When:
Thursday, May 10, 2018
4:00 PM - 5:00 PM CT
Where: Chambers Hall, Lower Level, 600 Foster St, Evanston, IL 60208 map it
Audience: Faculty/Staff - Student - Public - Post Docs/Docs - Graduate Students
Cost: Open to the public / no registration required
Contact:
Joan Pinnell
(847) 491-7287
Group: Northwestern University Transportation Center
Category: Academic
Northwestern University Transportation Center presents:
"Travel Behavior Implication of Automated Vehicles"
Yoram Shiftan
Transportation Research Institute, Technion, Israel
Israel Institute Visiting Faculty, University of Illinois Chicago & Northwestern University
ABSTRACT:
The introduction of fully automated vehicles will catalyze changes in travel behavior and activity participation. Automated vehicles may affect the value of travel time, the amount of travel time, and the quantity and type of vehicle purchases. Additionally, automated vehicles may make travelers willing to commute and travel longer distances, increasing the accessibility of activities that are further away, and impact long term life decisions such as where to live and work, thereby impacting land-use, necessitating additional planning.

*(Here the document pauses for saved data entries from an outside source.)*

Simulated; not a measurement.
{"formula": "Mg3HfZr", "space_group": "P6_3mc", "property": "relaxed structure and formation energy", "method": {"name": "r²SCAN", "program": "dft", "known_error": "On alloys and other crystals with few anions or none in our tests, it missed measured formation enthalpies by 0.05 eV per atom and volumes by 1.5% on average. Its competing phases and elements may have used any of our builds. Put on one zero, their energies agreed within 0.13 meV per atom in nine of ten, but about one magnetic run in fifty ended in another state."}, "notes": ["A learned potential took the relaxation's first steps, and DFT finished it. No distortion of lower symmetry was looked for, except any that an order of spins or orbitals brings, so the crystal may be unstable against one.", "The values with spin–orbit coupling rest on a further run, with no atom moved. All the others leave it out.", "The hull is built from a list of measured and predicted phases of these elements, in the same method. Most of those were relaxed by a learned potential and then loosely by DFT, which in a few left the potential's cell as it was.", "In our tests the cohesive energies of 22 transition metals missed by 0.4 eV per atom on average, and a compound carries its elements' errors in proportion.", "The states at the Fermi level are averaged over about 0.1 eV.", "A label such as Mg1 counts that element's sites, in the structure's order.", "The formation energy is relative to hcp Mg, hcp Hf and ω-Zr (lower in r²SCAN than its usual form).", "Our list of phases has no other structure of this formula, so none was compared."], "values": {"formation_energy_eV_per_atom": 0.094, "energy_above_hull_meV_per_atom": 107, "cohesive_energy_eV_per_atom": 3.34, "band_gap_eV": 0.0, "states_at_fermi_level_per_eV_per_atom": 0.66, "unenhanced_sommerfeld_coefficient_mJ_per_K2_per_mol_of_atoms": 1.55, "density_g_per_cm3": 5.14, "volume_Å3_per_atom": 22.13, "magnetic_order": "none", "formation_energy_with_spin_orbit_eV_per_atom": 0.095, "band_gap_with_spin_orbit_eV": 0.0, "states_at_fermi_level_with_spin_orbit_per_eV_per_atom": 0.66, "dimensions_of_bonding": 3, "is_polar": true, "nearest_neighbours_Å": {"Hf–Hf": 3.07, "Mg–Mg": 3.07, "Zr–Zr": 3.07}, "neighbours": {"Mg1": "9 Mg (6 at 3.07 and 3 at 3.21 Å) and 3 Hf at 3.21 Å [cuboctahedron]", "Mg2": "9 Mg (6 at 3.07 and 3 at 3.21 Å) and 3 Zr at 3.25 Å [anticuboctahedron]", "Mg3": "6 Mg at 3.07 Å, 3 Hf at 3.24 Å and 3 Zr at 3.28 Å [cuboctahedron]", "Hf": "6 Hf at 3.07 Å and 6 Mg (3 at 3.21 and 3 at 3.24 Å) [cuboctahedron]", "Zr": "6 Zr at 3.07 Å and 6 Mg (3 at 3.25 and 3 at 3.28 Å) [cuboctahedron]"}, "lowest_mixture_of_other_formulas": [{"formula": "Mg2HfZr2", "space_group": "I4/mmm", "share_of_atoms": 0.5, "formation_energy_eV_per_atom": -0.023, "structure_is_from": "Alexandria"}, {"formula": "Mg", "share_of_atoms": 0.3}, {"formula": "MgHf", "space_group": "P4/nmm", "share_of_atoms": 0.2, "formation_energy_eV_per_atom": -0.007, "structure_is_from": "Alexandria"}], "energy_above_that_mixture_meV_per_atom": 107}, "structure": {"cell": {"a": 3.072, "c": 27.074}, "sites": [["Mg", "2a", 0, 0, 0], ["Mg", "2b", "1/3", "2/3", 0.0987], ["Mg", "2b", "1/3", "2/3", 0.8012], ["Hf", "2b", "1/3", "2/3", 0.4011], ["Zr", "2a", 0, 0, 0.1991]], "relaxed_in": "r²SCAN", "before_relaxation": {"source": "a calculated one from the Alexandria database", "space_group": "P6_3mc", "cell": {"a": 3.084, "c": 27.022}, "sites": [["Mg", "2a", 0, 0, 0], ["Mg", "2b", "1/3", "2/3", 0.0988], ["Mg", "2b", "1/3", "2/3", 0.8004], ["Hf", "2b", "1/3", "2/3", 0.4008], ["Zr", "2a", 0, 0, 0.1987]]}}, "notes_on_the_results": {"notes": ["No lower state came from starting with parallel or opposed spins."]}, "run_times": {"relaxation_and_ground_state": ["The learned potential PET-MAD, first guess at the structure, which DFT may not use (10 atoms): 8 s on 4 vCPUs (AMD EPYC).", "r²SCAN single point, 7 runs (10 atoms): from 18 s (288 k-points, light settings) to 54 s (288 k-points, spin-polarised, light settings) on 4 vCPUs (Intel Xeon), summing to 5.0 min.", "r²SCAN single point, 2 runs (20 atoms, 144 k-points, spin-polarised, light settings): 35 to 67 s each on 16 vCPUs.", "r²SCAN relaxation (10 atoms, 288 k-points, 5 steps): 16 s on 16 vCPUs (Intel Xeon).", "r²SCAN single point with band energies (10 atoms, 338 k-points, bands at 116 k-points): 23 s on 16 vCPUs (Intel Xeon).", "r²SCAN single point with density of states (10 atoms, 200 k-points, 1,600-point k-mesh for the density of states): 9 s on 16 vCPUs (AMD EPYC).", "r²SCAN+SOC single point with density of states (10 atoms, 200 k-points, 1,600-point k-mesh for the density of states): 1.9 min on 16 vCPUs (Intel Xeon).", "Together these used 91 vCPU-minutes."]}}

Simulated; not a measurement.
{"formula": "CuIrF6", "space_group": "P-1", "property": "electric field gradients and quadrupole couplings", "method": {"name": "r²SCAN+U (U = 3 eV on Cu)", "program": "our DFT code", "known_error": "In our tests on 74 crystals, none a known magnet or with a U, 83 quadrupole couplings lay typically 10% from the measured ones, but small ones can be far off, and in four salts with nearly degenerate d orbitals Fe's Mössbauer splittings were mostly 1.6 to 3 times too large."}, "notes": ["The gradients are for atoms at rest. Vzz is the tensor's principal value of largest size. A coupling is the size of eQVzz/h, for the isotope's tabulated quadrupole moment Q (Stone, IAEA, INDC(NDS)-0833, 2021). A site's number counts its element's sites in the structure's order. The gradients are calculated with harder PAW data than usual, which can change the gradients at elements other than Ir by about a tenth.", "Spin–orbit coupling is left out, which can move the gradients at and beside Ir. In our tests it moved some heavy elements' by next to nothing, and Bi's in Bi₂Se₃ by over half.", "The gradient at Ir is less sure than the known error says. In our repeats of gradients over 0.3 × 10²¹ V/m² that passed our other checks, our DFT code's and VASP's sizes differed by over a quarter at 17 of 48 sites of Ni and 12 of 44 of Ir, against 4% of all others.", "The gradients are those of the magnetic state, whose order, uneven filling of the orbitals or slight distortion can give a site a gradient or an asymmetry that the structure's symmetry forbids. Where it makes a site's atoms differ, the largest is given. An NQR line leaves out the hyperfine field of that order, which would split it.", "The remaining notes are on the crystal's structure and ground state.", "The magnetic orders were compared without spin–orbit coupling, which is strong on Ir, and can change which is lowest.", "r²SCAN+U can choose the wrong magnetic order, or give one to a crystal that really has none.", "Where Cu is beyond divalent, the gap and the moments can be false: r²SCAN with a U gave both to LaCuO₃, whose films are paramagnetic metals (Wang et al., arXiv:2504.07369, 2025).", "With a U, an order of the d orbitals can distort a crystal far more than it really does."], "caution": "The crystal's structure or ground state is in some doubt; see the notes after the results.", "structure": {"cell": {"a": 4.856, "b": 5.008, "c": 5.35, "alpha": 62.74, "beta": 65.23, "gamma": 61.19}, "sites": [["Cu", "1a", 0, 0, 0], ["Ir", "1h", 0.5, 0.5, 0.5], ["F", "2i", 0.113, 0.4019, 0.7399], ["F", "2i", 0.2462, 0.9043, 0.2467], ["F", "2i", 0.4179, 0.7322, 0.7417]], "relaxed_in": "r²SCAN+U (U = 3 eV on Cu)", "starting_structure": "a calculated one, made by putting other elements into a structure from the Materials Project or the Crystallography Open Database and relaxing it with the learned potential PET-OMat"}, "values": {"sites": {"Cu": {"Vzz_1e21_V_per_m2": 25.5, "asymmetry": 0.53, "isotope": "63Cu", "quadrupole_coupling_size_MHz": 136, "highest_NQR_line_MHz": 70.9}, "F1": {"Vzz_1e21_V_per_m2": 17.7, "asymmetry": 0.23}, "F2": {"Vzz_1e21_V_per_m2": 18.7, "asymmetry": 0.42}, "F3": {"Vzz_1e21_V_per_m2": 17.6, "asymmetry": 0.5}}}, "ground_state": {"method": "r²SCAN+U", "program": "our DFT code", "energy_above_hull_meV_per_atom": 0, "magnetic_order": "ferromagnetic", "kind_of_order_is_decided_in_this_method": false}, "notes_on_the_results": {"notes": ["By Löwdin's projections, Ir's d orbitals hold 6.68 electrons, and dxy + dx²−y² − (dxz + dyz)/2 − dz² is −0.60, with z along the axis of Vzz. These counts move charge from anions to cations, so they compare only between sites with like neighbours, and to about 0.03 electron. A positive imbalance makes Vzz more positive, but uneven p orbitals, which aren't counted, often outweigh it.", "The remaining notes are on the crystal's structure and ground state.", "The crystal's relaxation began in space group R-3 with 8 atoms in the primitive cell, and didn't keep that symmetry.", "The magnetic order is undecided, since the lowest states are too close to rank with confidence.", "The gap depends on the order: in r²SCAN+U and on the same k-points, another state, with opposed spins and no net moment, has a gap that is 0.13 eV wider.", "The electrons with a U may settle in several states, and this is the lowest that a search found in this cell.", "The crystal has moments on Ir, which has no U, and in our tests on such compounds the gap in r²SCAN+U was typically a third of HSE06's."]}, "run_times": {"this_property": ["Our DFT code, r²SCAN+U single point with electric field gradients (8 atoms, 448 k-points, spin-polarised, 800 eV cutoff): 43 s on 16 vCPUs (AMD EPYC).", "Our DFT code, r²SCAN+U single point (8 atoms, 448 k-points, spin-polarised): 40 s on 16 vCPUs (AMD EPYC).", "Together these used 22 vCPU-minutes."]}}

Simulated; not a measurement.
{"formula": "Nb4AuC2Sb", "space_group": "P-6m2", "property": "relaxed structure and formation energy", "method": {"name": "r²SCAN", "program": "dft", "known_error": "On alloys and other crystals with few anions or none in our tests, it missed measured formation enthalpies by 0.05 eV per atom and volumes by 1.5% on average. Its competing phases and elements may have used any of our builds. Put on one zero, their energies agreed within 0.13 meV per atom in nine of ten, but about one magnetic run in fifty ended in another state."}, "notes": ["A learned potential took the relaxation's first steps, and DFT finished it. No distortion of lower symmetry was looked for, except any that an order of spins or orbitals brings, so the crystal may be unstable against one.", "The values with spin–orbit coupling rest on a further run, with no atom moved. All the others leave it out.", "The hull is built from a list of measured and predicted phases of these elements, in the same method. Most of those were relaxed by a learned potential and then loosely by DFT, which in a few left the potential's cell as it was.", "In our tests the cohesive energies of 22 transition metals missed by 0.4 eV per atom on average, and a compound carries its elements' errors in proportion.", "The states at the Fermi level are averaged over about 0.1 eV.", "A label such as Nb1 counts that element's sites, in the structure's order.", "Our list of phases has no other structure of this formula, so none was compared."], "values": {"formation_energy_eV_per_atom": -0.46, "energy_above_hull_meV_per_atom": 52, "cohesive_energy_eV_per_atom": 6.33, "band_gap_eV": 0.0, "states_at_fermi_level_per_eV_per_atom": 0.35, "unenhanced_sommerfeld_coefficient_mJ_per_K2_per_mol_of_atoms": 0.82, "density_g_per_cm3": 9.59, "volume_Å3_per_atom": 15.46, "magnetic_order": "none", "formation_energy_with_spin_orbit_eV_per_atom": -0.466, "band_gap_with_spin_orbit_eV": 0.0, "states_at_fermi_level_with_spin_orbit_per_eV_per_atom": 0.36, "dimensions_of_bonding": 3, "is_polar": false, "nearest_neighbours_Å": {"Nb–C": 2.19, "Nb–Au": 2.89, "Nb–Sb": 2.89}, "neighbours": {"Nb1": "3 C at 2.22 Å, 3 Sb at 2.89 Å and 9 Nb (3 at 2.95 and 6 at 3.28 Å)", "Nb2": "3 C at 2.19 Å, 3 Au at 2.89 Å and 9 Nb (3 at 2.95 and 6 at 3.28 Å)", "Au": "6 Nb at 2.89 Å and 6 Au at 3.28 Å [anticuboctahedron]", "C": "6 Nb (3 at 2.19 and 3 at 2.22 Å) [CNb₆ octahedron, angles 84 to 97°]", "Sb": "6 Nb at 2.89 Å and 6 Sb at 3.28 Å [anticuboctahedron]"}, "lowest_mixture_of_other_formulas": [{"formula": "Nb6C5", "space_group": "P3_112", "share_of_atoms": 0.55, "formation_energy_eV_per_atom": -0.702, "structure_is_by_analogy": true}, {"formula": "Nb5Sb4", "space_group": "I4/m", "share_of_atoms": 0.225, "formation_energy_eV_per_atom": -0.367, "structure_is_from": "the Materials Project"}, {"formula": "NbAu2", "space_group": "P6/mmm", "share_of_atoms": 0.188, "formation_energy_eV_per_atom": -0.168, "structure_is_from": "the Materials Project"}, {"formula": "NbSb2", "space_group": "C2/m", "share_of_atoms": 0.037, "formation_energy_eV_per_atom": -0.319, "structure_is_from": "the Materials Project"}], "energy_above_that_mixture_meV_per_atom": 52}, "structure": {"cell": {"a": 3.281, "c": 13.266}, "sites": [["Nb", "2g", 0, 0, 0.3353], ["Nb", "2h", "1/3", "2/3", 0.1648], ["Au", "1a", 0, 0, 0], ["C", "2i", "2/3", "1/3", 0.2481], ["Sb", "1d", "1/3", "2/3", 0.5]], "relaxed_in": "r²SCAN", "before_relaxation": {"source": "a calculated one from the Open Quantum Materials Database", "space_group": "P-6m2", "cell": {"a": 3.282, "c": 13.467}, "sites": [["Nb", "2g", 0, 0, 0.3357], ["Nb", "2h", "1/3", "2/3", 0.1656], ["Au", "1a", 0, 0, 0], ["C", "2i", "2/3", "1/3", 0.2487], ["Sb", "1d", "1/3", "2/3", 0.5]]}}, "notes_on_the_results": {"notes": ["Through its 3 C, each Nb shares edges with 3 Nb, and corners with 9 Nb (Nb–C–Nb 95 to 179°). That count leaves out Au and Sb.", "The formation energy is relative to bcc Nb, fcc Au, graphite and rhombohedral Sb.", "No lower state came from starting with parallel spins."]}, "run_times": {"relaxation_and_ground_state": ["The learned potential PET-MAD, first guess at the structure, which DFT may not use (8 atoms): 16 s on 4 vCPUs (AMD EPYC).", "r²SCAN single point, 5 runs (8 atoms): from 7 s (363 k-points, light settings) to 16 s (363 k-points, spin-polarised, light settings) on 4 vCPUs (AMD EPYC), summing to 58 s.", "r²SCAN relaxation (8 atoms, 432 k-points, 6 steps): 16 s on 4 vCPUs (AMD EPYC).", "r²SCAN relaxation (8 atoms, 900 k-points, 5 steps): 13 s on 16 vCPUs (AMD EPYC).", "r²SCAN single point with band energies (8 atoms, 432 k-points, bands at 150 k-points): 21 s on 4 vCPUs (AMD EPYC).", "r²SCAN single point with density of states (8 atoms, 243 k-points, 1,944-point k-mesh for the density of states): 20 s on 4 vCPUs (AMD EPYC).", "r²SCAN+SOC single point with density of states (8 atoms, 243 k-points, 1,944-point k-mesh for the density of states): 22 s on 16 vCPUs (AMD EPYC).", "Together these used 18 vCPU-minutes."]}}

Traditional approaches that are currently being employed are limited, because they either focus on safety and human factors rather than travel behavior (driving simulators; controlled test beds), assume travel behavior implications (micro-simulators; network analysis), or ask about hypothetical scenarios that are too unfamiliar to the subjects (stated preference studies). New methods and creative techniques for behavioral experiments are necessary, for example creative applications of stated preferences, focus groups, simulators, analogous modes, gaming, and virtual reality.
This presentation will discuss the travel behavior implications of fully automated vehicles, the methods to model them, and some initial results and recommendations. The presentation is based on three workshops co-organized by the author on this topic, the 2015 International Association of Travel Behavior (IATBR) conference, and the 2016 and 2017 Automated Vehicle Symposium.
SPEAKER BIO:
Yoram Shiftan is a Professor of Civil and Environmental Engineering in the Technion, and the head of Technion Transportation Research Institute, currently an Israel Institute Visiting Faculty at Northwestern University. Prof. Shiftan teaches and conducts research in travel behavior with a focus on activity-based modeling and response to policies, the complex relationships between transport, the environment and land use, transport economics and project evaluation. Prof. Shiftan was the editor of Transport Policy and the chair of the International Association of Travel Behavior Research (IATBR). Prof. Shiftan received his Ph.D. from MIT and since then has published dozens of papers and co-edited four books: "Transportation Planning" in the series of Classics in Planning; "Transition Towards Sustainable Mobility, The Role of Instruments, Individuals and Institutions"; "Sustainable Urban Transport"; and "Securing Transportation Systems."